The Journey by Mary Oliver
The Symbolical Meaning of the Poem “The Journey” by Mary Oliver
“The Journey” is a famous poem by the contemporary American poet Mary Oliver, who has won two notable awards: the Pulitzer Prize and the National Book Award. The New York Times called Oliver “far away, [America’s] best-selling poet” (The New York Times, 2007).
“The Journey” is an inspiring and thought-provoking poem. Its main idea is to show us how it is significant to listen to our inner voice. From the very beginning of the verse, the speaker induces us to realize that we should choose our personal path and follow it. “The voices around us”, as we read in the poem, is the society and we have to “shout their bad advice”. It tells about how we are trying to move forward with our life. To do this, we need to free ourselves from the burdens of people who ask us to “Mend my life” and leave them behind our back. If we have our ultimate goal, we have to be eager to accomplish it, despite all the voices around us.
The poem has a symbolical meaning which is expressed in the opinion that our life is a kind of journey that we must undergo. We have to struggle to find ourselves despite endless obstacles in our way.
If we look closer at the verse-form, we will notice that the poem is not divided into stanzas, it is ongoing. We can assume that this can illustrate the concept that life is flowing without breaks. Oliver explains that the road to success is to continue our journey as we read it in a line, “But you didn`t stop”. Because of lack of stanzas, we move faster through the poem.
Also, many sentences in the poem are cut off. They continue in the next line. In this way, Oliver tries to evoke the feeling of urgency in the reader and the desire to reach the final goal of life’s journey. The idea of necessity to move fast can be seen in the first four lines, “One day you finally knew/What you had to do, and began,/Though the voices around you/Kept shouting”. These words are closely related to the idea of quickness of life. To keep up with its speed, we should realize what the goal of our life is and try to reach it. In “Dialogues between History and Dream” we read: “Oliver is quickly pulling the reader toward the end of the poem because that is where we find the reason or goal for this “journey” (Michigan Quarterly Review, 1987).
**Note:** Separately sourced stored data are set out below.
Relaxed surfaces of BaW6Cl11Br3 (R3)

Miller indices refer to the conventional cell with roughly a = 9.8 Å, c = 24.2 Å. A slab's termination, or an adsorbate's site, needn't be the most stable one. Unless it was free, the lattice is the bulk crystal's, which may come from another functional.

A (01-12) slab (2 Ba, 6 Br, 22 Cl and 12 W atoms), relaxed in r2SCAN with the first 20 atoms held:
42
Lattice="9.8218 0 0 0 9.594 0 0 0 30.8771" pbc="T T F"
W 8.936 7.56 12.419
W 8.326 0.495 12.566
Cl 2.876 0.184 12.93
Br 7.745 5.305 12.976
Cl 6.292 1.715 13.23
Cl 1.17 6.747 13.591
W 0.607 9.18 13.807
Cl 0 2.012 13.879
Cl 8.111 8.586 14.558
Br 3.355 3.997 14.761
Cl 1.464 9.194 16.116
Cl 6.612 4.659 16.44
Cl 4.911 1.638 17.119
W 4.302 4.062 17.192
Cl 3.746 6.502 17.401
Br 8.544 1.871 17.663
Cl 6.977 7.78 18.046
Cl 2.039 3.461 18.076
W 6.405 3.155 18.43
W 5.8 5.683 18.579
Br 8.358 9.038 7.944
Cl 1.719 0.087 9.589
Cl 0.011 6.657 10.268
W 9.213 9.089 10.321
Cl 8.66 1.947 10.551
Br 3.663 6.865 10.84
Cl 2.097 3.206 11.171
Cl 6.948 8.49 11.225
W 1.498 8.18 11.572
W 0.893 1.114 11.717
Ba 4.867 4.147 12.051
Ba 0.032 8.713 18.688
W 4.02 2.537 19.284
W 3.412 5.065 19.422
Cl 7.794 4.753 19.774
Br 2.776 0.3 19.875
Cl 1.347 6.306 20.039
Cl 6.079 1.712 20.449
W 5.518 4.16 20.677
Cl 4.896 6.596 20.726
Cl 3.189 3.572 21.408
Cl 6.312 4.224 22.906

A (10-14) slab (3 Ba, 9 Br, 33 Cl and 18 W atoms), relaxed in r2SCAN with the first 33 atoms held:
63
Lattice="9.8218 0 0 0 13.73 0 0 0 32.8263" pbc="T T F"
W 1.495 13.264 12.509
Cl 6.977 6.021 12.694
W 8.936 0.405 13.103
Cl 4.911 8.754 13.804
Br 3.633 12.541 13.818
Cl 1.17 1.604 13.876
Cl 3.746 5.42 13.993
Cl 1.381 8.116 14.123
Cl 0 12.005 14.07
W 5.8 6.625 14.772
Br 7.745 1.037 15.338
W 3.415 7.492 15.364
Cl 7.787 7.867 15.663
Cl 6.612 4.521 15.867
Cl 6.375 11.071 16.14
W 5.517 8.764 16.232
W 4.302 5.293 16.438
Ba 4.911 0.029 16.53
Br 3.355 2.865 16.585
Cl 3.2 9.534 16.8
Cl 2.039 6.196 17.01
W 6.405 6.56 17.303
Cl 2.066 13.047 17.489
W 4.025 7.431 17.897
Cl 0 2.05 18.598
Br 8.544 5.837 18.613
Cl 6.081 8.63 18.67
Cl 8.657 12.446 18.787
Cl 6.292 1.412 18.918
Cl 4.911 5.302 18.864
W 0.889 13.651 19.566
Br 2.834 8.064 20.132
W 8.326 0.788 20.158
Cl 2.024 12.815 7.958
Cl 0.009 1.764 9.023
Cl 8.646 12.143 9.204
Cl 6.387 1.115 9.338
W 0.892 13.345 9.968
W 8.318 0.484 10.568
Cl 2.87 0.871 10.891
Cl 1.704 11.218 11.071
Cl 1.347 4.171 11.32
W 0.601 1.747 11.446
W 9.215 12.005 11.63
Br 8.28 9.508 11.681
Ba 9.747 6.745 11.897
Cl 8.109 2.525 12.043
Cl 6.955 12.888 12.219
Cl 2.873 1.174 20.447
Cl 1.708 11.545 20.646
W 0.608 2.058 21.028
Cl 1.483 4.41 20.968
Ba 0.085 7.028 21.142
W 9.221 12.32 21.233
Br 8.383 9.77 21.432
Cl 8.114 2.852 21.576
Cl 6.955 13.196 21.785
W 1.504 13.586 22.104
W 8.929 0.73 22.699
Br 3.559 12.925 23.432
Cl 1.173 1.937 23.456
Cl 9.812 12.324 23.654
Br 7.712 1.328 24.833

A (01-15) slab (3 Ba, 9 Br, 33 Cl and 18 W atoms), relaxed in r2SCAN with the first 36 atoms held:
63
Lattice="9.8218 0 0 4.9109 16.1513 0 0 0 31.4609" pbc="T T F"
Cl 11.887 14.825 12.481
W 8.326 11.778 12.576
Cl 12.698 11.341 12.774
Cl 4.911 2.192 13.108
W 10.428 10.427 13.314
Ba 4.911 15.355 13.55
Br 8.544 2.172 13.699
Cl 8.111 9.57 13.741
Cl 6.292 12.599 13.695
Cl 6.612 5.216 13.777
W 4.302 4.356 14.204
Cl 9.822 12.593 14.409
Cl 2.039 3.437 14.748
W 6.405 3.009 14.94
Br 7.745 15.958 14.991
W 4.025 2.084 15.445
Cl 3.746 6.476 15.43
Cl 11.286 9.459 15.41
W 5.8 5.234 16.148
Br 13.177 14.015 16.051
Cl 6.081 0.85 16.16
Cl 6.977 7.359 16.556
W 3.415 4.312 16.652
Cl 7.787 3.875 16.849
Cl 4.911 10.877 17.184
W 5.517 2.961 17.389
Ba 9.822 7.889 17.626
Cl 3.2 2.104 17.816
Cl 11.203 5.133 17.771
Br 8.544 10.858 17.775
Cl 6.612 13.901 17.853
W 4.302 13.042 18.28
Cl 4.911 5.127 18.485
Cl 11.861 12.122 18.824
W 6.405 11.695 19.015
Br 2.834 8.492 19.066
Br 8.34 12.802 7.954
Cl 9.791 9.643 9.044
Br 3.538 9.531 9.692
Cl 11.521 12.666 9.698
W 9.193 11.81 10.114
Cl 6.934 10.902 10.701
W 11.31 10.449 10.851
Br 7.7 7.333 10.957
W 8.92 9.533 11.375
Cl 8.643 13.961 11.375
W 10.706 12.681 12.05
Br 3.466 5.29 12.05
Cl 10.98 8.306 12.124
Ba 9.817 15.409 19.231
Cl 6.254 1.883 19.535
W 4.022 10.776 19.526
Cl 13.613 15.212 19.469
Cl 6.076 9.543 20.244
W 5.817 13.922 20.218
Cl 7.192 15.958 20.62
W 13.237 13.034 20.709
Cl 7.814 12.556 20.911
W 5.507 11.664 21.478
Cl 11.152 14.059 21.614
Cl 12.987 10.852 21.888
Cl 4.893 13.868 22.541
Cl 6.284 10.778 23.529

Throughout the verse, long lines interchange with short ones. This can symbolize the ups and downs in our searching for ourselves. In general, “The Journey” is focused on the self. It raises the question of our place in the world.
Melanie Lawder notes that being a private person by nature, Oliver achieved a wide popularity among readers (Lawder, 2012). Probably, it is because she writes about events and concepts that are close to everyone of us.
The climax of the verse can be the lines “The stars began to burn/Through the sheets of clouds,/And there was a new voice/Which you slowly/Recognized as your own”. Perhaps, the clouds are the uncertain thoughts that we had earlier. The stars symbolize the sudden realization of where we should go and what we need to do to get to our destination. It is our inner voice that will lead us forward. Such an optimistic ending means that it is never too late to start searching our personal path and finally find it.
The poem “Journey” is definitely worth reading, especially for those who stand at the crossroads and cannot figure out what to do with their life. This verse motivates readers to listen to their hearts and move forward toward their dreams.
1. Garner, Dwight: “Inside the List”. The New York Times, February 18, 2007.
2. “Dialogues between History and Dream”, Michigan Quarterly Review, Vol. 36, No. 2, Spring, 1987, pp. 428-438.
3. Duenwald, Mary: “The Land and Words of Mary Oliver, the Bard of Provincetown”. The New York Times, July 5, 2009.
4. Lawder, Melanie: “Poet Mary Oliver Receives Honorary Degree”. The Marquette Tribune, November 14, 2012.